In order to understand what Paul is saying here it's helpful to think back to Romans chapter six.
In Romans chapter 6 Paul talked about our death to sin. In Romans Chapter 7 he's teaching us about our death to the law.
What we need to understand is that death to sin in death to the law are kind of the same thing.
As Paul will point out in a moment we would not know what sin was if it wasn't for the law. Law shows us how we have failed and it condemns us.
Romans chapter 6 shows us that Christ died in our place and therefore we have died with him. In Romans Chapter 7 as we die to the law that's always pointing out our sin we die to the guilt it produces.
And so in chapter six we die to sin and the penalty it produces. In Chapter 7 we die to the law and the guilt it produces. by dying to sin we are dying to the penalty that the law dictates.
OK tangent aside let's take a look back at these three verses. Paul makes it crystal clear that the purpose of us dying to the law and so that we can bear fruit for God. When we were married to the law we bore fruit for death.
When we were living in the flesh we were subject to the law and we bore fruit for death.
This language calls to mind Moses’ challenge to the people in Deuteronomy
Deuteronomy 30:15 ESV
15 “See, I have set before you today life and good, death and evil.
Deuteronomy 30:19 ESV
19 I call heaven and earth to witness against you today, that I have set before you life and death, blessing and curse. Therefore choose life, that you and your offspring may live,
Moses called the people to “Choose Life” that they may live.
Jesus came to introduce a New Covenant and to offer us life.
John 10:10 ESV
10 The thief comes only to steal and kill and destroy. I came that they may have life and have it abundantly.
And it was through Jesus’ death that this new life came
John 12:24 ESV
24 Truly, truly, I say to you, unless a grain of wheat falls into the earth and dies, it remains alone; but if it dies, it bears much fruit.
And so we have life because of the death of Jesus. Through death we have the capacity to bear fruit for life.
Paul finishes here with the statement that launches the rest of the chapter.
Romans 7:6 ESV
6 But now we are released from the law, having died to that which held us captive, so that we serve in the new way of the Spirit and not in the old way of the written code.
There is a new way that is different from the old code and law that God gave. Under the old covenant the law condemned year after year holding people accountable for their sins. Under the new way of the spirit there is capacity for a new way of life. Interestingly, Paul could have jumped from here straight to the first verse of chapter 8
Romans 8:1 ESV
1 There is therefore now no condemnation for those who are in Christ Jesus.
But Paul understands that if he leaves as right here in verse six it might be tempting for some of the Jews in the audience to think that the law was bad from the beginning. You might ask with all the negative aspects of the law why did God give us the law in the first place? With all that we've talked about here why didn't he just skip straight to this grace business we are talking about?
And so part of what Paul is doing in the rest of this chapter is teaching us that the law is not irrelevant. He's going to teach us that although we are free from the control of the law we are still in a contest with it if you will.
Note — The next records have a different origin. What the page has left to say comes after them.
DFT results

Within HSEsol, Al<sub>2</sub>GaAs<sub>3</sub> (space group P1) is found to have a computed E<sub>g</sub> of 1.76 eV.

Within optB88-vdW, the Ti<sub>6</sub>CN<sub>5</sub> (010) surface (space group C2/m) (13.6 Å film) is found to have a computed E<sub>g</sub> of 0.00 eV.

Within PBE, Al2Ga2CO4 (space group Cc) is found to have a computed E<sub>g</sub> of 3.37 eV.

Within HSE06@PBE, tetragonal WO<sub>3</sub> (space group P4/ncc) is found to have a computed E<sub>g</sub> of 2.62 eV. Measurements on WO3 (P21/c) find a band gap of 2.7 eV (indirect).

DFT results

Formula  System  Method  Remark  Result
an isolated pair of neutral Na and Mg atoms  lowest electronic state found, relative to the separate atoms  scalar-relativistic LDA  not checked against measurements  interaction potential at an internuclear distance of 1.4 Å 8.248 eV; interaction potential at an internuclear distance of 1.5 Å 6.341 eV; interaction potential at an internuclear distance of 1.6 Å 4.947 eV; interaction potential at an internuclear distance of 1.8 Å 3.033 eV; interaction potential at an internuclear distance of 2 Å 1.774 eV; interaction potential at an internuclear distance of 2.2 Å 0.926 eV
pair of neutral F and Ca atoms in vacuum  lowest electronic state found, relative to the separate atoms  scalar-relativistic CCSD(T)  not checked against measurements  interaction potential at an internuclear distance of 0.9 Å 50.57 eV; interaction potential at an internuclear distance of 1 Å 31.42 eV; interaction potential at an internuclear distance of 1.1 Å 19.43 eV; interaction potential at an internuclear distance of 1.2 Å 11.16 eV; interaction potential at an internuclear distance of 1.3 Å 5.234 eV; interaction potential at an internuclear distance of 1.4 Å 1.077 eV
pair of neutral Ar and Ge atoms in vacuum  lowest electronic state found, relative to the separate atoms  scalar-relativistic CCSD(T)  not checked against measurements  interaction potential at an internuclear distance of 1.5 Å 13.90 eV; interaction potential at an internuclear distance of 1.6 Å 9.431 eV; interaction potential at an internuclear distance of 1.8 Å 4.413 eV; interaction potential at an internuclear distance of 2 Å 2.081 eV; interaction potential at an internuclear distance of 2.2 Å 0.962 eV; interaction potential at an internuclear distance of 2.4 Å 0.417 eV
pair of neutral S and Cd atoms in vacuum  lowest electronic state found, relative to the separate atoms  scalar-relativistic CCSD(T)  not checked against measurements  interaction potential at an internuclear distance of 2 Å -0.327 eV; interaction potential at an internuclear distance of 2.2 Å -0.900 eV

## Al2NCl in No. 31
DFT-LDA results
mean atomic volume: 16.1 Å³/atom

## PtNiGe in No. 6, uniaxial [001] strain of +2%
SevenNet-0 (machine-learned potential) results
remark: doubtful: it relaxed to a cell whose proportions differ from the given one's by over 8%
mean atomic volume: 14.3 Å³/atom

## rock salt TaC in No. 225
LAK results
mean atomic volume: 11.3 Å³/atom
measured: volume = 11.04 Å³/atom (diffraction)

## Ag2NiFeF7 in No. 74
PBE+U results
mean atomic volume: 13.8 Å³/atom

## CaPbTi2O6 in No. 38
MACE-MPA-0 (machine-learned potential) results
mean atomic volume: 13.5 Å³/atom

## Ba2ZrTiO6 in No. 123, under biaxial strain of -2.4% in the (110) plane
rigid-ion Morse (force field) results
mean atomic volume: 13.4 Å³/atom

## Pt3SSe5 in No. 156, under biaxial strain of +3% in the (0001) plane
rev-vdW-DF2 results
mean atomic volume: 20.4 Å³/atom

## ordered AlP0.25As0.75 in No. 25, under biaxial strain of +1.5% in the (001) plane
r²SCAN results
mean atomic volume: 22.6 Å³/atom

## IrPt3Si4 in Pm, +2.4% biaxial strain in the (010) plane
r²SCAN results
mean atomic volume: 15.1 Å³/atom

## WMoSTe3 in P3m1
rev-vdW-DF2 results
mean atomic volume: 23.3 Å³/atom

## ordered GaP0.4As0.6 in No. 160
GFN1-xTB (tight binding) results
mean atomic volume: 23.4 Å³/atom

## BaSrMgReO6 in No. 216
PET-OMat-S (machine-learned potential) results
mean atomic volume: 13.2 Å³/atom

## LiAu3 in No. 139, under biaxial strain of +0.75% in the (001) plane
PET-MAD-S 1.6 (machine-learned potential) results
mean atomic volume: 16.7 Å³/atom
measured: unstrained LiAu3 (Pm-3m): volume = 15.68 Å³/atom (diffraction)

## Ge3Sn3N8 in Pm
GGA-PBE results
mean atomic volume: 14.6 Å³/atom

## V2WMoTe8 in Pmm2
rev-vdW-DF2 results
mean atomic volume: 24.9 Å³/atom

## FeMn2CSn in No. 123
GGA-PBE results
mean atomic volume: 11.7 Å³/atom

## Bi in No. 194
DFT-LDA results
mean atomic volume: 29.3 Å³/atom
measured: Bi (R-3m): volume = 35.39 Å³/atom (diffraction)

## CoSb3 in No. 204
r²SCAN results
mean atomic volume: 23.2 Å³/atom
measured: volume = 23.05 Å³/atom (diffraction)

## SiH4 in No. 63
DFT-LDA results
mean atomic volume: 6.7 Å³/atom

## GaScO3 in No. 148, uniaxial [11-20] strain of +0.75%
GGA-PBEsol results
mean atomic volume: 10.7 Å³/atom

## Sm2CrGa8 in No. 123
GGA-PBE results
mean atomic volume: 19.6 Å³/atom

## Li2Au3Cl6 in No. 12, P = 3 GPa
GGA-PBE results
mean atomic volume: 21.0 Å³/atom

## Cs2SnGeI6 in No. 83, uniaxial [100] strain of -1%
PET-OMAD-S (machine-learned potential) results
mean atomic volume: 42.2 Å³/atom

## TiPtSiGe in No. 31, uniaxial [100] strain of +2%
PET-OMat-S (machine-learned potential) results
mean atomic volume: 16.3 Å³/atom

## BaCuSeF in P4/nmm
DFT-LDA results
mean atomic volume: 19.1 Å³/atom

## GaAlNP in No. 156, uniaxial [11-20] strain of -1%
MACE-MPA-0+D3(BJ) (machine-learned potential) results
mean atomic volume: 15.2 Å³/atom

## ScZnInO4 in No. 160, under biaxial strain of +1.5% in the (11-20) plane
r²SCAN results
mean atomic volume: 12.9 Å³/atom

## Ba3Al3SiGe2 in No. 155, under biaxial strain of +1.5% in the (0001) plane
GGA-PBE results
mean atomic volume: 29.1 Å³/atom

## ordered Ta0.5Nb0.5Co2 in No. 216
GGA-PBEsol results
mean atomic volume: 12.2 Å³/atom

## NiCuAl5 in Cm
r²SCAN results
mean atomic volume: 14.3 Å³/atom

## ordered W0.375Mo0.625N in No. 187, P = 2 GPa
GGA-PBEsol results
mean atomic volume: 9.8 Å³/atom

## InGaS2 in R3m
PET-OMat-S+D3(BJ) (machine-learned potential) results
mean atomic volume: 23.8 Å³/atom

Starting next week :) we will see the value of the law and the conflict we experience with the law.

Conclusion

As we wrap up here today I want you to consider this reality because of the work of Jesus we are dead to sin we're dead to the power that sin has in our life.
before the work of Jesus we were obligated to living in condemnation under the law. Because of what Jesus worked in our lives we are free to live with a new relationship. Jesus makes it so that we can have a new relationship with him that produces joy and peace and freedom. A new marriage if you will.
So I want to encourage you as you leave here today to embrace the walk you have with God. Relish in the love that God has for you and how he wants the best for you. Like a perfect encouraging spouse God is so deeply invested in you. His grace enables you to live as so much more and his grace will produce fruit in your life if you will only let him.